Pots of greenery may be obtained by sowing orange, tangerine, lemon and grapefruit pips 1 to 2 inches apart. Apple, pear, grape, date, loquat, avocado, and mango pits, unroasted peanuts, maple seeds which helicopter their way from the tree, acorns, horse chestnuts, and Spanish chestnuts also have possibilities. A pot of bush beans, fava beans, peas or white lentils will be interesting for a while.
The citrus fruits are quick to grow, while some of the others are slow; but all are worth while. When a pot becomes shabby and has outgrown its decorative usefulness, it should be discarded and other seeds sown in new potting soil.
The seed found in an avocado will develop into a charming foliage plant. Steep it in water for a few days, then hang it in the neck of a Mason jar suspended on three toothpicks stuck in 1/2 inch; have the large end down and let it just touch the surface of the water you have poured into the jar. It will start to grow in a week or so and will divide, and a shining green leaf sprout will emerge. Every day add a little potting soil to the water, until it gradually becomes full of mud. Let the soil become moderately dry, dig it up and transfer it to a pot of sandy soil.
A quaint fernlike plant will build up if the top 2 1/2 inches of a carrot are stood in 1 inch of water. Beets, rutabagas and horseradish may be treated similarly.
The youngsters can take a sweet potato or yam, stick toothpicks into it 1 inch deep, and by means of them suspend it in a vase or Mason jar with one end barely touching water or mud. Root will be produced and go down; trailing stems will appear and go up, which may be allowed to festoon the container or climb on a small trellis against which the jar and plant may stand.
A globe artichoke, which is merely a large bud, may be severed with a straight cut so that it will stand upright in an inch of water in a saucer. It will open into an enormous purple blossom.
The leaves at the top of a pineapple may be inserted one-third the length of the rosette in a pot of sandy soil. Transplant it a month later into regular potting soil. It will become an attractive house plant; should it branch, sections may be cut off to serve as cuttings and make new plants. Keep them in a south window and give a night temperature of 60 degrees F.
Purchase a burl or knot, complete with bark, from a California redwood tree; stand it in a few inches of water and young shoots will develop, bright green and fernlike.

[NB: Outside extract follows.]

Simulation summary

amorphous form of InGaZnO$_{4}$, In atom (bonded to 6 O; 3.92 Å from the defect) at an O vacancy holding two H (charge +2; as one H on metal and a hydroxyl; the missing O was bonded to 2 Ga and 1 Zn; nearest metals Ga at 1.8 Å, Ga at 1.9 Å, Zn at 2.5 Å, Zn at 3.9 Å and Ga at 3.9 Å) | LAK on r2SCAN geometries (remark: such values missed their lab check, which had only other elements; a learned potential made the glass) | C_Q(¹¹⁵In) -261 MHz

Florists also offer a quaint man's head of smooth baked stoneware, roughened on top, at the chin, upper lip and eyebrows. Keep the head filled with water and dust the grass seeds supplied with it onto the roughened spots; they will grow and simulate hair. Give the head an occasional haircut and shave with a pair of shears. When it is no longer attractive, scrape off the wilting grass and sow again.